A Gluon implement of MobileNetV3
Apache License 2.0
28 stars 10 forks source link

Did you modify the file when you executed the MobileNetV3? #3

Open pywin opened 5 years ago

pywin commented 5 years ago

Did you modify the fc_type of get_fc1 (last_conv, num_classes, fc_type, input_channel=512) in deepinsight/recognition/symbol/symbol_utils.py when you executed the deepinsight/recognition/train.py for MobileNetV3?

AmigoCDT commented 5 years ago

No, I did not change the fc_type in get_fc1, it is default as "E". If it cannot work in insightface/recognition, you could try to cp to src/symbol, and run src/train_softmax.py.

AmigoCDT commented 5 years ago

I found my insightface is not newest, so some bugs in this implement. I think I need to add the symbol_utils/get_fc1 in get_symbol to run the recognition/train.py. but it is not need in src/train_softmax.py thank you.

pywin commented 5 years ago

thank you very much! I run src/train_softmax.py, but the get the very low acc with fc_type='E', acc = 0.000078 or 0.000156 in 2000batch, I'm sure my data is OK because I run insightface/recognition/train.py for mobilenetv1 without error and acc improves quickly. Do you know where the problem lies? thank you~

AmigoCDT commented 5 years ago

Does the accuracy of lfw, cfp_fp, agedb_30 increase? If they increased, it is normal. for the arcface, the net need to learn at least 100k images to get train_acc > 0. and using mobilenet as backbone, we first should use loss_type=0 to train, the loss_type=4 is too hard to convergent. Your 2000 batch means 2000 iterations, i.e. 2000 per_batch_size gpu_num images?

AmigoCDT commented 5 years ago

In my training ArcFace with loss_type=0 and mobilenet_v3. At 8th epoch, my training accuracy is about 0.55. At the end of 0th epoch, the training accuracy is at 0.019.

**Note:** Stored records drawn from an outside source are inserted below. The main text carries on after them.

Relaxed structures: Cmc21 Si2N2O(110) on Pnnm InS(010)

4 cells of Si2N2O(110) on 6 of InS(010), with [001] along [201]; the film is strained by +4.2% and +1.0% in the plane and −2.0% along its normal. The learned potential PET-MAD placed the film on the substrate, for up to three pairs of terminations. DFT then relaxed up to 6 Å on each side of the interface, with the rest of the substrate held and the rest of the film rigid, and the same atoms of each slab alone.

The interface (60 In, 64 N, 32 O, 60 S and 64 Si atoms), relaxed in r2SCAN+rVV10:
280
Lattice="3.9544 8.9754 0 -11.8632 0 0 0 0 57.6" pbc="T T F"
S -9.901 1.839 6.763
S -5.947 1.839 6.763
S -1.993 1.839 6.763
S -5.947 6.327 6.763
S -1.993 6.327 6.763
S 1.962 6.327 6.763
In -7.928 0.785 7.747
In -3.974 0.785 7.747
In -0.019 0.785 7.747
In -7.928 5.273 7.747
In -3.974 5.273 7.747
In -0.019 5.273 7.747
In -7.908 3.924 10.174
In -3.953 3.924 10.174
In 0.001 3.924 10.174
In -7.908 8.412 10.174
In -3.953 8.412 10.174
In 0.001 8.412 10.174
S -9.886 2.329 10.51
S -5.932 2.329 10.51
S -1.977 2.329 10.51
S -5.932 6.816 10.51
S -1.977 6.816 10.51
S 1.977 6.816 10.51
S -7.909 0.085 12.606
S -3.954 0.085 12.606
S 0 0.085 12.606
S -7.909 4.572 12.606
S -3.954 4.572 12.606
S 0 4.572 12.606
In -9.886 1.684 12.967
In -5.932 1.684 12.967
In -1.977 1.684 12.967
In -5.932 6.171 12.967
In -1.977 6.171 12.967
In 1.977 6.171 12.967
In -9.886 2.804 15.517
In -5.932 2.804 15.517
In -1.977 2.804 15.517
In -5.932 7.292 15.517
In -1.977 7.292 15.517
In 1.977 7.292 15.517
S -7.909 4.403 15.878
S -3.954 4.403 15.878
S 0 4.403 15.878
S -7.909 8.891 15.878
S -3.954 8.891 15.878
S 0 8.891 15.878
S -9.886 2.159 17.956
S -5.932 2.159 17.956
S -1.977 2.159 17.956
S -5.932 6.647 17.956
S -1.977 6.647 17.956
S 1.977 6.647 17.956
In -7.909 0.56 18.317
In -3.954 0.56 18.317
In 0 0.56 18.317
In -7.909 5.048 18.317
In -3.954 5.048 18.317
In 0 5.048 18.317
In -7.909 3.928 20.867
In -3.954 3.928 20.867
In 0 3.928 20.867
In -7.909 8.415 20.867
In -3.954 8.415 20.867
In 0 8.415 20.867
S -9.886 2.328 21.228
S -5.932 2.328 21.228
S -1.977 2.328 21.228
S -5.932 6.816 21.228
S -1.977 6.816 21.228
S 1.977 6.816 21.228
S -7.909 0.085 23.306
S -3.954 0.085 23.306
S 0 0.085 23.306
S -7.909 4.572 23.306
S -3.954 4.572 23.306
S 0 4.572 23.306
In -9.886 1.684 23.667
In -5.932 1.684 23.667
In -1.977 1.684 23.667
In -5.932 6.171 23.667
In -1.977 6.171 23.667
In 1.977 6.171 23.667
In -9.886 2.804 26.217
In -5.932 2.804 26.217
In -1.977 2.804 26.217
In -5.932 7.292 26.217
In -1.977 7.292 26.217
In 1.977 7.292 26.217
S -7.909 4.403 26.578
S -3.954 4.403 26.578
S 0 4.403 26.578
S -7.909 8.891 26.578
S -3.954 8.891 26.578
S 0 8.891 26.578
S -5.781 2.028 28.623
S -2.091 2.059 28.642
S -9.877 2.335 28.64
S 1.927 6.543 28.653
S -5.897 6.72 28.744
S -1.915 6.658 28.707
In 0.025 0.786 28.922
In -7.799 5.037 28.918
In -3.891 5.177 28.997
In -7.89 0.609 29.086
In -0.053 4.702 29.14
In 0.105 8.943 29.1
In -4.341 3.095 30.756
In -7.433 8.356 31.191
In -8.748 4.877 31.426
In -7.947 1.119 31.909
In 0.416 8.502 31.924
S -2.229 1.872 31.973
In -0.436 3.906 32.007
S -1.054 6.362 32.181
S -5.522 1.602 32.253
S -9.932 2.992 32.317
S -5.315 7.913 32.338
S 2.728 7.088 32.375
N -1.239 3.626 34.021
N -8.215 1.165 34.077
Si -2.301 2.336 34.139
N 0.467 8.167 34.079
N -6.314 5.79 34.158
Si -0.514 6.804 34.231
Si -5.361 8.893 34.291
O -10.848 0.364 34.64
O -3.816 2.679 34.647
Si -7.28 4.622 34.684
O -8.87 4.791 34.756
O -2.012 7.073 34.792
N -1.614 1.05 35.09
N 0.341 5.568 35.138
N -6.546 3.203 35.213
N -4.642 7.75 35.351
Si 1.376 8.613 35.447
Si -7.492 1.76 35.487
Si -0.542 4.106 35.486
Si -5.522 6.286 35.557
Si 0.018 1.144 35.706
Si -4.855 3.354 35.73
Si 1.951 5.661 35.751
Si -2.987 7.856 35.83
N 0.486 2.788 36.042
N 2.44 7.296 36.017
N -6.439 0.513 36.109
N -4.45 4.997 36.094
O -8.69 2.194 36.538
O -1.744 4.425 36.563
O 0.262 8.945 36.615
O -6.737 6.626 36.653
Si -5.038 0.746 37.125
Si -10.001 3.004 37.096
Si -3.06 5.229 37.125
Si -8.05 7.5 37.105
N -11.71 0.233 37.179
N -4.746 2.451 37.196
N -9.744 4.724 37.202
N -2.798 6.927 37.259
N -10.406 2.334 38.64
N -5.465 0.087 38.659
Si 0.389 0.977 38.73
Si -4.549 3.215 38.738
N -3.478 4.561 38.656
Si 2.364 5.469 38.746
N -8.464 6.844 38.652
Si -2.573 7.706 38.763
O -1.089 1.42 39.276
O -6.032 3.664 39.276
O 0.888 5.908 39.276
O -4.055 8.152 39.276
N -3.794 2.041 39.784
N -8.737 4.285 39.784
N -1.817 6.529 39.784
N -6.76 8.773 39.784
Si -4.705 0.603 40.118
Si -9.648 2.846 40.118
Si -2.728 5.09 40.118
Si -7.671 7.334 40.118
Si -2.138 2.132 40.314
Si -7.081 4.376 40.314
Si -0.161 6.62 40.314
Si -5.104 8.864 40.314
N -8.618 1.536 40.647
N -1.698 3.78 40.647
N -6.641 6.024 40.647
N 0.279 8.268 40.647
O -5.922 0.933 41.166
O 0.998 3.176 41.166
O -3.945 5.42 41.166
O 2.975 7.664 41.166
Si -7.241 1.757 41.694
Si -0.32 4.001 41.694
Si -5.263 6.245 41.694
Si 1.657 8.488 41.694
N -2.012 1.216 41.781
N -6.955 3.46 41.781
N -0.035 5.704 41.781
N -4.978 7.948 41.781
N -7.679 1.1 43.227
N -0.759 3.343 43.227
N -5.702 5.587 43.227
N 1.218 7.831 43.227
Si -1.812 1.979 43.314
Si -6.755 4.223 43.314
Si 0.165 6.467 43.314
Si -4.778 8.711 43.314
O -10.216 0.178 43.85
O -3.296 2.422 43.85
O -8.239 4.666 43.85
O -1.319 6.91 43.85
N -1.058 0.799 44.358
N -6.001 3.043 44.358
N 0.919 5.287 44.358
N -4.024 7.531 44.358
Si -6.912 1.605 44.692
Si 0.008 3.848 44.692
Si -4.935 6.092 44.692
Si 1.985 8.336 44.692
Si -11.265 0.89 44.889
Si -4.345 3.134 44.889
Si -9.288 5.378 44.889
Si -2.368 7.622 44.889
N -5.882 0.294 45.221
N 1.038 2.538 45.221
N -3.905 4.782 45.221
N 3.015 7.026 45.221
O -8.13 1.935 45.741
O -1.209 4.178 45.741
O -6.152 6.422 45.741
O 0.768 8.666 45.741
Si -4.499 0.518 46.262
N -4.201 2.215 46.349
Si -9.442 2.762 46.262
N -9.144 4.459 46.349
Si -2.521 5.006 46.262
N -2.224 6.702 46.349
Si -7.465 7.25 46.262
N -7.167 8.946 46.349
N -9.864 2.099 47.799
N -2.944 4.342 47.799
N -7.887 6.586 47.799
N -0.967 8.83 47.799
Si -10.938 0.742 47.883
Si -4.017 2.986 47.883
Si -8.96 5.23 47.883
Si -2.04 7.473 47.883
O -0.567 1.236 48.342
O -5.51 3.48 48.342
O 1.41 5.724 48.342
O -3.533 7.968 48.342
N -3.265 1.81 48.945
N -8.209 4.053 48.945
N -1.288 6.297 48.945
N -6.231 8.541 48.945
Si -4.141 0.347 49.255
Si -9.084 2.591 49.255
Si -2.164 4.834 49.255
Si -7.107 7.078 49.255
Si -1.587 1.859 49.511
Si -6.53 4.103 49.511
Si 0.39 6.347 49.511
Si -4.553 8.591 49.511
N -8.055 1.279 49.775
N -1.135 3.523 49.775
N -6.078 5.767 49.775
N 0.842 8.011 49.775
O -5.401 0.552 50.329
O -10.344 2.795 50.329
O -3.424 5.039 50.329
O -8.367 7.283 50.329
Si -6.549 1.669 50.433
Si 0.371 3.913 50.433
Si -4.572 6.157 50.433
Si 2.348 8.401 50.433
N -1.365 0.944 50.888
N -6.308 3.188 50.888
N 0.612 5.432 50.888
N -4.331 7.676 50.888

The strained slab of Cmc21 Si2N2O(110) alone (64 N, 32 O and 64 Si atoms), relaxed in r2SCAN+rVV10:
160
Lattice="3.9544 8.9754 0 -11.8632 0 0 0 0 30.24" pbc="T T F"
N -8.28 1.421 6.739
N -1.359 3.665 6.74
N -6.303 5.909 6.739
N 0.618 8.153 6.739
Si -9.236 0.214 7.178
Si -2.316 2.459 7.178
Si -7.259 4.702 7.178
Si -0.338 6.946 7.178
O -10.831 0.35 7.299
O -3.91 2.594 7.299
O -8.853 4.837 7.299
O -1.933 7.081 7.299
N -1.587 1.078 7.83
N -6.53 3.321 7.83
N 0.391 5.566 7.83
N -4.553 7.809 7.83
Si -7.455 1.869 8.113
Si -0.534 4.113 8.113
Si -5.478 6.356 8.113
Si 1.443 8.601 8.113
Si 0.066 1.187 8.369
Si -4.877 3.431 8.368
Si 2.043 5.675 8.369
Si -2.9 7.919 8.368
N -6.364 0.576 8.671
N 0.556 2.82 8.671
N -4.387 5.064 8.671
N 2.533 7.308 8.671
O -3.634 0.008 9.287
O -8.577 2.252 9.287
O -1.657 4.496 9.287
O -6.6 6.739 9.287
Si -4.991 0.805 9.74
Si -9.934 3.049 9.74
Si -3.014 5.293 9.74
Si -7.957 7.536 9.74
N -11.641 0.275 9.826
N -4.721 2.519 9.826
N -9.664 4.763 9.826
N -2.744 7.007 9.826
N -5.434 0.152 11.276
N -10.377 2.396 11.276
N -3.457 4.64 11.276
N -8.4 6.884 11.276
Si 0.433 1.035 11.365
Si -4.51 3.279 11.365
Si 2.41 5.523 11.365
Si -2.533 7.767 11.365
O -1.047 1.478 11.897
O -5.99 3.721 11.897
O 0.931 5.965 11.897
O -4.013 8.209 11.897
N -3.752 2.099 12.405
N -8.695 4.343 12.405
N -1.774 6.586 12.405
N -6.717 8.83 12.405
Si -4.663 0.66 12.739
Si -9.606 2.904 12.739
Si -2.686 5.148 12.739
Si -7.629 7.391 12.739
Si -2.096 2.19 12.935
Si -7.039 4.434 12.935
Si -0.119 6.677 12.935
Si -5.062 8.921 12.935
N -8.576 1.593 13.268
N -1.656 3.837 13.268
N -6.599 6.081 13.268
N 0.321 8.325 13.268
O -5.88 0.99 13.787
O 1.04 3.234 13.787
O -3.903 5.478 13.787
O 3.017 7.721 13.787
Si -7.199 1.814 14.315
Si -0.278 4.058 14.315
Si -5.221 6.302 14.315
Si 1.699 8.546 14.315
N -1.97 1.273 14.402
N -6.913 3.517 14.402
N 0.007 5.761 14.402
N -4.936 8.005 14.402
N -7.637 1.157 15.848
N -0.717 3.401 15.848
N -5.66 5.644 15.848
N 1.26 7.888 15.848
Si -1.77 2.037 15.935
Si -6.713 4.28 15.935
Si 0.207 6.524 15.935
Si -4.736 8.768 15.935
O -10.174 0.236 16.471
O -3.254 2.479 16.471
O -8.197 4.723 16.471
O -1.277 6.967 16.471
N -1.016 0.857 16.979
N -5.959 3.101 16.979
N 0.961 5.344 16.979
N -3.982 7.588 16.979
Si -6.87 1.662 17.313
Si 0.05 3.906 17.313
Si -4.893 6.15 17.313
Si 2.027 8.393 17.313
Si -11.223 0.948 17.51
Si -4.303 3.192 17.51
Si -9.246 5.436 17.51
Si -2.326 7.679 17.51
N -5.84 0.351 17.842
N 1.08 2.595 17.842
N -3.863 4.839 17.842
N 3.057 7.083 17.842
O -8.088 1.992 18.361
O -1.167 4.236 18.361
O -6.11 6.48 18.361
O 0.81 8.723 18.361
Si -4.457 0.576 18.883
Si -9.4 2.819 18.883
Si -2.479 5.063 18.883
Si -7.422 7.307 18.883
N -11.079 0.028 18.97
N -4.159 2.272 18.97
N -9.102 4.516 18.97
N -2.182 6.76 18.97
N -9.822 2.156 20.42
N -2.902 4.4 20.42
N -7.845 6.644 20.42
N -0.925 8.887 20.42
Si -10.896 0.799 20.504
Si -3.975 3.043 20.504
Si -8.918 5.287 20.504
Si -1.998 7.531 20.504
O -0.525 1.293 20.963
O -5.468 3.537 20.963
O 1.452 5.781 20.963
O -3.491 8.025 20.963
N -3.223 1.867 21.566
N -8.166 4.111 21.566
N -1.246 6.354 21.566
N -6.189 8.598 21.566
Si -4.099 0.404 21.876
Si -9.042 2.648 21.876
Si -2.122 4.892 21.876
Si -7.064 7.136 21.876
Si -1.545 1.916 22.131
Si -6.488 4.16 22.131
Si 0.432 6.404 22.131
Si -4.511 8.648 22.131
N -8.013 1.336 22.396
N -1.093 3.58 22.396
N -6.036 5.824 22.396
N 0.884 8.068 22.396
O -5.359 0.609 22.95
O -10.302 2.853 22.95
O -3.381 5.096 22.95
O -8.325 7.34 22.95
Si -6.507 1.726 23.054
Si 0.413 3.97 23.054
Si -4.53 6.214 23.054
Si 2.39 8.458 23.054
N -1.323 1.002 23.509
N -6.266 3.245 23.509
N 0.654 5.489 23.509
N -4.289 7.733 23.509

Following is my argument or setting in training mobilenet-v3 ArcFace

Called with argument: Namespace(batch_size=256, beta=1000.0, beta_freeze=0, beta_min=5.0, 
bn_mom=0.9, ce_loss=False, ckpt=2, color=0, ctx_num=1, cutoff=0, data_dir='G:/datasets/faces_emore', 
easy_margin=0, emb_size=512, end_epoch=100000, fc7_lr_mult=1.0, fc7_no_bias=False, 
fc7_wd_mult=10.0, gamma=0.12, image_channel=3, image_h=112, image_size='112,112', image_w=112, 
images_filter=0, loss_type=0, lr=0.1, lr_steps='240000,360000,440000', margin=4, margin_a=1.0, 
margin_b=0.0, margin_m=0.5, margin_s=64.0, max_steps=0, mom=0.9, network='t3', 
num_classes=85742, num_layers=3, per_batch_size=256, power=1.0, prefix='D:/insightface/model-m3-
0/model', pretrained='', rand_mirror=1, rescale_threshold=0, scale=0.9993, 
target='cfp_ff,cfp_fp,agedb_30', use_deformable=0, verbose=2000, version_act='prelu', version_input=1, 
version_multiplier=1.0, version_output='E', version_se=0, version_unit=3, wd=4e-05)

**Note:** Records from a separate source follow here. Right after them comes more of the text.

W 7.758 5.489 22.266
W 5.174 6.406 22.265
W 3.879 0.001 24.513
W 1.291 0.916 24.513
W 6.466 1.831 24.513
W 3.879 2.745 24.513
W 9.054 3.66 24.513
W 6.466 4.575 24.513
W 3.879 5.49 24.513
W 9.054 6.405 24.513
W 7.76 0.001 26.754
W 5.173 0.916 26.754
W 2.585 1.831 26.754
W 7.76 2.745 26.754
W 5.173 3.66 26.754
W 2.585 4.575 26.754
W 7.76 5.49 26.754
W 5.173 6.405 26.754

The stack (Cl4W76), relaxed in r2SCAN under constraints:
80
Lattice="7.7624 0 0 2.5875 7.3185 0 0 0 36" pbc="T T F"
W 3.881 0 6.5
W 1.294 0.915 6.5
W 6.469 1.83 6.5
W 3.881 2.744 6.5
W 1.294 3.659 6.5
W 6.469 4.574 6.5
W 3.881 5.489 6.5
W 9.056 6.404 6.5
W 0 0 8.741
W 5.175 0.915 8.741
W 2.587 1.83 8.741
W 7.762 2.744 8.741
W 5.175 3.659 8.741
W 2.587 4.574 8.741
W 7.762 5.489 8.741
W 5.175 6.404 8.741
W 3.895 0.007 11.001
W 1.307 0.911 10.987
W 6.467 1.826 10.992
W 3.88 2.741 10.99
W 1.291 3.649 11.006
W 6.463 4.588 10.965
W 3.881 5.483 10.974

INFO:root:loading recordio G:/datasets/faces_emore\train.rec...
pywin commented 5 years ago

Thank you for paying so much attention to my answer. I feel that the problem is that the 276-280 line in mobilenetv3.py should be commented out, modify return self._layers(x) to return self.layers(x), and add symbol_utils.get_fc1(body, num_classes, 'E') in get_symbole(). I use /deepinsight/insightface/recognition/train.py to do this, although the effect is better than before, the convergence rate is still relatively slow. Didn't you modify mobilenetv3.py and put it directly in /insightface/recognition/symbol?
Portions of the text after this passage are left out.